There are plenty of chances for me to meditate on my old age at Latitude. Not least, all those nostalgia bands that I remember as snappy young things. Why, there was that time when OMD were in the charts. And the day Mike Scott went folk on Fisherman's Blues. And I'll never forget the day Os Mutantes discovered tropicalia...

Most of all, that little whinging voice that does not like the mud.

There are many many other critical questions... has cabaret hit a wall? There has been a lack of cabaret acts in the cabaret tent this year. Bryony Kimmings may cross a line from Live Art, but she isn't burlesque. Prudentia Hart is three hours of multi-platform fun (okay, music and drama for those not as painfully pretentious as I am), but it is not a variety bill. Only tonight, in an evening curated by Dusty Limits, do I see a real cabaret show.

Oh, sorry: there was Ducky last night. That had Scottee, another one of my fascinations.

But it still stands: can cabaret offer enough artists to fill a tent for three days? Latitude has a sensible policy of refusing to book the same acts year after year, so it doesn't mean that there are no good acts... it might mean there are not enough.

Hang on, the rain has stopped. If I run, I might catch Frisky and Mannish.

Friday, 15 July 2011

Latitude Day 1, Part 1

Before I start to write, I need the right combination of chemicals in my bloodstream. Fortunately, those not provided by my body can be easily injected or snorted, or discovered in a spoonful of raw instant coffee. I tried to get my first evening at Latitude written up this morning - I was first at the press tent and everything. Unfortunately, it turned out that I needed to actually see a show to have something to inspire me.

I had hoped getting lost on the way to the Festival would help: Mr B helped up by not putting the right postcode into his Sat Nav. "It's looking rather quiet for the main route into a major festival," I pointed out. A silent u-turn, and the first aristocrat of Chap Hop had us back in a comfortable tail-back.
My prediction from Mr B's hour long set in the poetry tent - which, up to that point, had been like an illustrated lecture on why I hate poetry - is that this August will be the Fringe of Chap Hop. People will be wandering the Royal Mile humming Acid Ted and plaid will make an unexplained come-back. Mr B would not be funny if he didn't have such a detailed understanding of how hip-hop works: unlike most of the slam poetry boys, he has a flow as well as the ability to speak really fast in rhyme. Plus he gave me a lift from the station.

After failing to write anything coherent this morning, I popped down to the Faraway Forest (the twee name for one of the various stages here) and made contact with the National Theatre of Scotland. It bothers me that the NTS are being so good lately: even David Greig, whom I delighted in calling over-rated, just because it made me different to the other critics, has hot form twice this year. The NTS are invading Suffolk with The Strange Undoing of Prudentia Hart, a confident mash up of karaoke, Border Ballads, choreography and scripted theatre. Since it is usually performed in a pub, the transition to outdoor festival is easy. Until, as Ali Macrae reminds me, it is set in a Thurso pub, cut off from civilisation by winter snow.

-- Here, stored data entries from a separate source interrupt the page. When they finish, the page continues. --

{"formula": "ordered Zr₁.₅Ti₀.₅WSi₂", "sg": "Amm2", "xc": "r2SCAN+rVV10", "remark": "doubtful: it includes the strain energy of another functional's geometry", "energy of mixing ΔE_mix (reference states: Ti₂WSi₂ and Zr₂WSi₂, both in space group P4/mbm) [meV atom⁻¹]": 19.86}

{"compound": "InGaZnO₄ (amorphous, low density, 5.24 g/cm³)", "system": "O atom (bonded to 2 In and 1 Ga at 1.83 to 2.19 Å), undefected host, quenched structure no. 1", "method": "LAK on r2SCAN geometries", "remark": "such values missed their lab check; a learned potential made the glass", "C_Q(¹⁷O) [MHz]": 4.54}
{"compound": "amorphous In-Zn oxide (In:Zn = 1:1)", "system": "O atom (bonded to 2 In and 2 Zn; 3.97 Å from the defect) at an O vacancy holding one H (charge +1; as H on metal; the missing O was bonded to 3 In and 1 Zn; nearest metals In at 2.0 Å, In at 2.3 Å, In at 2.5 Å, Zn at 2.6 Å and Zn at 2.6 Å)", "method": "HSE06 on r2SCAN geometries", "remark": "such values missed their lab check; a learned potential made the glass", "C_Q(¹⁷O) [MHz]": 2.89}
{"compound": "amorphous In-Ga-Zn-O (In:Ga:Zn = 1:1:2)", "system": "O atom (bonded to 2 In and 1 Ga; 3.13 Å from the defect) at an O vacancy holding two H (charge +2; as one H on metal and a hydroxyl; the missing O was bonded to 1 In and 3 Zn; nearest metals Zn at 2.0 Å, Zn at 2.0 Å, In at 2.1 Å, Zn at 2.4 Å and Zn at 3.6 Å)", "method": "HSE06 on r2SCAN geometries", "remark": "such values missed their lab check; a learned potential made the glass", "C_Q(¹⁷O) [MHz]": 6.39}
{"compound": "amorphous Ga-Zn oxide (Ga:Zn = 5:1)", "system": "O atom (bonded to 3 Ga; 2.65 Å from the defect) at an O vacancy (charge +2; the missing O was bonded to 3 Ga and 1 Zn; nearest metals Ga at 1.9 Å, Zn at 2.4 Å, Ga at 2.4 Å, Ga at 2.5 Å and Ga at 3.2 Å)", "method": "HSE06 on r2SCAN geometries", "remark": "such values missed their lab check; a learned potential made the glass", "C_Q(¹⁷O) [MHz]": 6.40}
hexagonal Be16Sc6Si7 (P-6) | a learned potential, harmonic, on a structure that the potential relaxed and DFT didn't | MLIP-predicted lowest ω_opt(Γ) (< 0 if imaginary): 65 cm⁻¹ | highest Γ-point phonon frequency without LO-TO splitting (machine-learning potential): 680 cm⁻¹ | lowest phonon frequency at cell-doubling wavevectors from a machine-learning potential (negative if imaginary): 32 cm⁻¹ | wavenumber of the largest imaginary mode from a machine-learned force field (written as negative, 0 if absent): 0 cm⁻¹ | highest phonon frequency from a machine-learned interatomic potential: 691 cm⁻¹ | average phonon frequency from a machine-learning interatomic potential: 390 cm⁻¹
tetragonal MgO2Te2U2 (P-4m2) | PET-OMat, harmonic (on a structure that the potential relaxed and DFT didn't) | MLIP-predicted lowest ω_opt(Γ) (< 0 if imaginary): 53 cm⁻¹ | highest Γ-point phonon frequency without LO-TO splitting (machine-learning potential): 383 cm⁻¹ | lowest phonon frequency at cell-doubling wavevectors from a machine-learning potential (negative if imaginary): 7 cm⁻¹ | wavenumber of the largest imaginary mode from a machine-learned force field (written as negative, 0 if absent): 0 cm⁻¹ | highest phonon frequency from a machine-learned interatomic potential: 418 cm⁻¹ | average phonon frequency from a machine-learning interatomic potential: 166 cm⁻¹
monoclinic ordered Hg0.5Cd0.5O (Cm) | PET-MAD, harmonic (on a structure that the potential relaxed and DFT didn't) | MLIP-predicted lowest ω_opt(Γ) (< 0 if imaginary): -15 cm⁻¹ | highest Γ-point phonon frequency without LO-TO splitting (machine-learning potential): 721 cm⁻¹ | lowest phonon frequency at cell-doubling wavevectors from a machine-learning potential (negative if imaginary): -15 cm⁻¹ | wavenumber of the largest imaginary mode from a machine-learned force field (written as negative, 0 if absent): -15 cm⁻¹ | highest phonon frequency from a machine-learned interatomic potential: 721 cm⁻¹
tetragonal Na3O13W4 (I4/mmm) | a learned potential, harmonic, on a structure that the potential relaxed and DFT didn't | MLIP-predicted lowest ω_opt(Γ) (< 0 if imaginary): 46 cm⁻¹ | highest Γ-point phonon frequency without LO-TO splitting (machine-learning potential): 1049 cm⁻¹ | lowest phonon frequency at cell-doubling wavevectors from a machine-learning potential (negative if imaginary): -120 cm⁻¹ | wavenumber of the largest imaginary mode from a machine-learned force field (written as negative, 0 if absent): -120 cm⁻¹ | highest phonon frequency from a machine-learned interatomic potential: 1049 cm⁻¹
hexagonal Cd3K2RbSb3 (P-62m), element: K | a learned potential, harmonic, on a structure that the potential relaxed and DFT didn't | MLIP-predicted lowest ω_opt(Γ) (< 0 if imaginary): 32 cm⁻¹ | highest Γ-point phonon frequency without LO-TO splitting (machine-learning potential): 187 cm⁻¹ | lowest phonon frequency at cell-doubling wavevectors from a machine-learning potential (negative if imaginary): 22 cm⁻¹ | wavenumber of the largest imaginary mode from a machine-learned force field (written as negative, 0 if absent): 0 cm⁻¹ | highest phonon frequency from a machine-learned interatomic potential: 196 cm⁻¹ | average phonon frequency from a machine-learning interatomic potential: 94 cm⁻¹
rhombohedral CsHg2I5 (R32), element: Cs | a learned potential, harmonic, on a structure that the potential relaxed and DFT didn't | MLIP-predicted lowest ω_opt(Γ) (< 0 if imaginary): -9 cm⁻¹ | highest Γ-point phonon frequency without LO-TO splitting (machine-learning potential): 164 cm⁻¹ | lowest phonon frequency at cell-doubling wavevectors from a machine-learning potential (negative if imaginary): -6 cm⁻¹ | wavenumber of the largest imaginary mode from a machine-learned force field (written as negative, 0 if absent): -9 cm⁻¹ | highest phonon frequency from a machine-learned interatomic potential: 169 cm⁻¹
monoclinic BiGeO6Ta (C2/m) | PET-MAD, harmonic (on a structure that the potential relaxed and DFT didn't) | MLIP-predicted lowest ω_opt(Γ) (< 0 if imaginary): -15 cm⁻¹ | highest Γ-point phonon frequency without LO-TO splitting (machine-learning potential): 911 cm⁻¹ | lowest phonon frequency at cell-doubling wavevectors from a machine-learning potential (negative if imaginary): -69 cm⁻¹ | wavenumber of the largest imaginary mode from a machine-learned force field (written as negative, 0 if absent): -69 cm⁻¹ | highest phonon frequency from a machine-learned interatomic potential: 951 cm⁻¹
tetragonal Cs2F5Fe (P4/mmm) | a learned potential, harmonic, on a structure that the potential relaxed and DFT didn't | MLIP-predicted lowest ω_opt(Γ) (< 0 if imaginary): 54 cm⁻¹ | highest Γ-point phonon frequency without LO-TO splitting (machine-learning potential): 505 cm⁻¹ | lowest phonon frequency at cell-doubling wavevectors from a machine-learning potential (negative if imaginary): 12 cm⁻¹ | wavenumber of the largest imaginary mode from a machine-learned force field (written as negative, 0 if absent): 0 cm⁻¹ | highest phonon frequency from a machine-learned interatomic potential: 556 cm⁻¹ | average phonon frequency from a machine-learning interatomic potential: 217 cm⁻¹
tetragonal Fe2O6Re (P4_2/mnm) | PET-OMat, harmonic (on a structure that the potential relaxed and DFT didn't) | MLIP-predicted lowest ω_opt(Γ) (< 0 if imaginary): 76 cm⁻¹ | highest Γ-point phonon frequency without LO-TO splitting (machine-learning potential): 706 cm⁻¹ | lowest phonon frequency at cell-doubling wavevectors from a machine-learning potential (negative if imaginary): 58 cm⁻¹ | wavenumber of the largest imaginary mode from a machine-learned force field (written as negative, 0 if absent): 0 cm⁻¹ | highest phonon frequency from a machine-learned interatomic potential: 706 cm⁻¹ | average phonon frequency from a machine-learning interatomic potential: 334 cm⁻¹
Na2Nb3Tc3Te6 (P-6), element: Na | a learned potential, harmonic, on a structure that the potential relaxed and DFT didn't | MLIP-predicted lowest ω_opt(Γ) (< 0 if imaginary): 43 cm⁻¹ | highest Γ-point phonon frequency without LO-TO splitting (machine-learning potential): 278 cm⁻¹ | lowest phonon frequency at cell-doubling wavevectors from a machine-learning potential (negative if imaginary): 22 cm⁻¹ | wavenumber of the largest imaginary mode from a machine-learned force field (written as negative, 0 if absent): 0 cm⁻¹ | highest phonon frequency from a machine-learned interatomic potential: 281 cm⁻¹ | average phonon frequency from a machine-learning interatomic potential: 150 cm⁻¹
rhombohedral CaF2P5Si5 (R3m) | a learned potential, harmonic, on a structure that the potential relaxed and DFT didn't | MLIP-predicted lowest ω_opt(Γ) (< 0 if imaginary): 17 cm⁻¹ | highest Γ-point phonon frequency without LO-TO splitting (machine-learning potential): 554 cm⁻¹ | lowest phonon frequency at cell-doubling wavevectors from a machine-learning potential (negative if imaginary): 9 cm⁻¹ | wavenumber of the largest imaginary mode from a machine-learned force field (written as negative, 0 if absent): 0 cm⁻¹ | highest phonon frequency from a machine-learned interatomic potential: 554 cm⁻¹ | average phonon frequency from a machine-learning interatomic potential: 314 cm⁻¹
tetragonal IrLi4O4 (I4/m) | PET-OMat, harmonic (on a structure that the potential relaxed and DFT didn't) | MLIP-predicted lowest ω_opt(Γ) (< 0 if imaginary): 163 cm⁻¹ | highest Γ-point phonon frequency without LO-TO splitting (machine-learning potential): 712 cm⁻¹ | lowest phonon frequency at cell-doubling wavevectors from a machine-learning potential (negative if imaginary): -64 cm⁻¹ | wavenumber of the largest imaginary mode from a machine-learned force field (written as negative, 0 if absent): -64 cm⁻¹ | highest phonon frequency from a machine-learned interatomic potential: 712 cm⁻¹
monoclinic AgF (C2/c) | PET-MAD, harmonic (on a structure that the potential relaxed and DFT didn't) | MLIP-predicted lowest ω_opt(Γ) (< 0 if imaginary): 52 cm⁻¹ | highest Γ-point phonon frequency without LO-TO splitting (machine-learning potential): 261 cm⁻¹ | lowest phonon frequency at cell-doubling wavevectors from a machine-learning potential (negative if imaginary): 25 cm⁻¹ | wavenumber of the largest imaginary mode from a machine-learned force field (written as negative, 0 if absent): 0 cm⁻¹ | highest phonon frequency from a machine-learned interatomic potential: 323 cm⁻¹ | average phonon frequency from a machine-learning interatomic potential: 143 cm⁻¹
monoclinic B3H13Mg2 (C2) | a learned potential, harmonic, on a structure that the potential relaxed and DFT didn't | MLIP-predicted lowest ω_opt(Γ) (< 0 if imaginary): 44 cm⁻¹ | highest Γ-point phonon frequency without LO-TO splitting (machine-learning potential): 2478 cm⁻¹ | lowest phonon frequency at cell-doubling wavevectors from a machine-learning potential (negative if imaginary): 16 cm⁻¹ | wavenumber of the largest imaginary mode from a machine-learned force field (written as negative, 0 if absent): 0 cm⁻¹ | highest phonon frequency from a machine-learned interatomic potential: 2480 cm⁻¹ | average phonon frequency from a machine-learning interatomic potential: 1076 cm⁻¹
cubic ReW3 (Pm-3n) | PET-MAD, harmonic (on a structure that the potential relaxed and DFT didn't) | MLIP-predicted lowest ω_opt(Γ) (< 0 if imaginary): 103 cm⁻¹ | highest Γ-point phonon frequency without LO-TO splitting (machine-learning potential): 236 cm⁻¹ | lowest phonon frequency at cell-doubling wavevectors from a machine-learning potential (negative if imaginary): 68 cm⁻¹ | wavenumber of the largest imaginary mode from a machine-learned force field (written as negative, 0 if absent): 0 cm⁻¹ | highest phonon frequency from a machine-learned interatomic potential: 245 cm⁻¹ | average phonon frequency from a machine-learning interatomic potential: 137 cm⁻¹
tetragonal AgLaOSe (P4/nmm), element: Ag | a learned potential, harmonic, on a structure that the potential relaxed and DFT didn't | MLIP-predicted lowest ω_opt(Γ) (< 0 if imaginary): 49 cm⁻¹ | highest Γ-point phonon frequency without LO-TO splitting (machine-learning potential): 451 cm⁻¹ | lowest phonon frequency at cell-doubling wavevectors from a machine-learning potential (negative if imaginary): 35 cm⁻¹ | wavenumber of the largest imaginary mode from a machine-learned force field (written as negative, 0 if absent): 0 cm⁻¹ | highest phonon frequency from a machine-learned interatomic potential: 540 cm⁻¹ | average phonon frequency from a machine-learning interatomic potential: 185 cm⁻¹
sodalite-type Al6Ca4O13 | a learned potential, harmonic, on a structure that the potential relaxed and DFT didn't | MLIP-predicted lowest ω_opt(Γ) (< 0 if imaginary): 66 cm⁻¹ | highest Γ-point phonon frequency without LO-TO splitting (machine-learning potential): 881 cm⁻¹ | lowest phonon frequency at cell-doubling wavevectors from a machine-learning potential (negative if imaginary): 77 cm⁻¹ | wavenumber of the largest imaginary mode from a machine-learned force field (written as negative, 0 if absent): 0 cm⁻¹ | highest phonon frequency from a machine-learned interatomic potential: 924 cm⁻¹ | average phonon frequency from a machine-learning interatomic potential: 437 cm⁻¹
trigonal KNO5Pd (P3) | a learned potential, harmonic, on a structure that the potential relaxed and DFT didn't | MLIP-predicted lowest ω_opt(Γ) (< 0 if imaginary): 17 cm⁻¹ | lowest phonon frequency at cell-doubling wavevectors from a machine-learning potential (negative if imaginary): 9 cm⁻¹ | wavenumber of the largest imaginary mode from a machine-learned force field (written as negative, 0 if absent): 0 cm⁻¹ | average phonon frequency from a machine-learning interatomic potential: 468 cm⁻¹ | first phononic band gap edge ratio from a machine-learned interatomic potential (upper/lower, 1 when there is no gap): 1.21 | vibrational zero-point energy calculated with a machine learning force field: 87.0 meV/atom
rhombohedral S2SnTl (R-3m) | PET-MAD, harmonic (on a structure that the potential relaxed and DFT didn't) | MLIP-predicted lowest ω_opt(Γ) (< 0 if imaginary): 47 cm⁻¹ | highest Γ-point phonon frequency without LO-TO splitting (machine-learning potential): 204 cm⁻¹ | lowest phonon frequency at cell-doubling wavevectors from a machine-learning potential (negative if imaginary): -182 cm⁻¹ | wavenumber of the largest imaginary mode from a machine-learned force field (written as negative, 0 if absent): -208 cm⁻¹ | highest phonon frequency from a machine-learned interatomic potential: 255 cm⁻¹
tetragonal CdKSb (P4/nmm), element: K | a learned potential, harmonic, on a structure that the potential relaxed and DFT didn't | MLIP-predicted lowest ω_opt(Γ) (< 0 if imaginary): 47 cm⁻¹ | highest Γ-point phonon frequency without LO-TO splitting (machine-learning potential): 152 cm⁻¹ | lowest phonon frequency at cell-doubling wavevectors from a machine-learning potential (negative if imaginary): 20 cm⁻¹ | wavenumber of the largest imaginary mode from a machine-learned force field (written as negative, 0 if absent): 0 cm⁻¹ | highest phonon frequency from a machine-learned interatomic potential: 159 cm⁻¹ | average phonon frequency from a machine-learning interatomic potential: 100 cm⁻¹
orthorhombic Au2Cl4F2Hf (Fmmm) | a learned potential, harmonic, on a structure that the potential relaxed and DFT didn't | MLIP-predicted lowest ω_opt(Γ) (< 0 if imaginary): 18 cm⁻¹ | highest Γ-point phonon frequency without LO-TO splitting (machine-learning potential): 453 cm⁻¹ | lowest phonon frequency at cell-doubling wavevectors from a machine-learning potential (negative if imaginary): 14 cm⁻¹ | wavenumber of the largest imaginary mode from a machine-learned force field (written as negative, 0 if absent): 0 cm⁻¹ | highest phonon frequency from a machine-learned interatomic potential: 632 cm⁻¹ | average phonon frequency from a machine-learning interatomic potential: 182 cm⁻¹
TaNF (C2/m) | PET-OMat, harmonic, on a structure that the potential relaxed and DFT didn't | MLIP-predicted lowest ω_opt(Γ) (< 0 if imaginary): 17 cm⁻¹ | highest Γ-point phonon frequency without LO-TO splitting (machine-learning potential): 735 cm⁻¹ | lowest phonon frequency at cell-doubling wavevectors from a machine-learning potential (negative if imaginary): -26 cm⁻¹ | wavenumber of the largest imaginary mode from a machine-learned force field (written as negative, 0 if absent): -26 cm⁻¹ | highest phonon frequency from a machine-learned interatomic potential: 737 cm⁻¹
tetragonal CuGaMn2 (P4/nmm) | PET-OMat, harmonic (on a structure that the potential relaxed and DFT didn't) | MLIP-predicted lowest ω_opt(Γ) (< 0 if imaginary): 77 cm⁻¹ | highest Γ-point phonon frequency without LO-TO splitting (machine-learning potential): 253 cm⁻¹ | lowest phonon frequency at cell-doubling wavevectors from a machine-learning potential (negative if imaginary): 59 cm⁻¹ | wavenumber of the largest imaginary mode from a machine-learned force field (written as negative, 0 if absent): 0 cm⁻¹ | highest phonon frequency from a machine-learned interatomic potential: 269 cm⁻¹ | average phonon frequency from a machine-learning interatomic potential: 162 cm⁻¹
orthorhombic BaCl3O3Re (Pmn2_1) | a learned potential, harmonic, on a structure that the potential relaxed and DFT didn't | MLIP-predicted lowest ω_opt(Γ) (< 0 if imaginary): 36 cm⁻¹ | highest Γ-point phonon frequency without LO-TO splitting (machine-learning potential): 983 cm⁻¹ | lowest phonon frequency at cell-doubling wavevectors from a machine-learning potential (negative if imaginary): 31 cm⁻¹ | wavenumber of the largest imaginary mode from a machine-learned force field (written as negative, 0 if absent): 0 cm⁻¹ | highest phonon frequency from a machine-learned interatomic potential: 993 cm⁻¹ | average phonon frequency from a machine-learning interatomic potential: 276 cm⁻¹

Trying desperately to appear knowing and cool - and not give away my enthusiasm for both Macrae's music and Madeleine Worrall's sensual, witty performance as the titular heroine - I led us off to a shady groove where we swapped tales of Scottish critics, Govan bars and local sessions. Behind us, a performance of a Greek myth seems to be reviving The Brian Blessed School of Acting. They shout in unison and distract me from an anecdote about my family band and how Kylie Minogue's Can't Get You Out Of My Head is, actually, a self-referential masterpiece.

Minogue is important in Prudentia: Worrall's version exposes its gentle heart beneath the pulsing, shimmering glamour. Macrae and Worrall warmly discuss the way that folk music is used in the play, suggesting that the modern session can be found anywhere a karaoke machine has been installed. The mix of new and old, folk and pop, script and movement, humour and intensity make Prudentia an interesting herald of a specific Scottish style of performance. It's brilliantly written, too.

And so... is that Richard Dedomenici in the cabaret tent?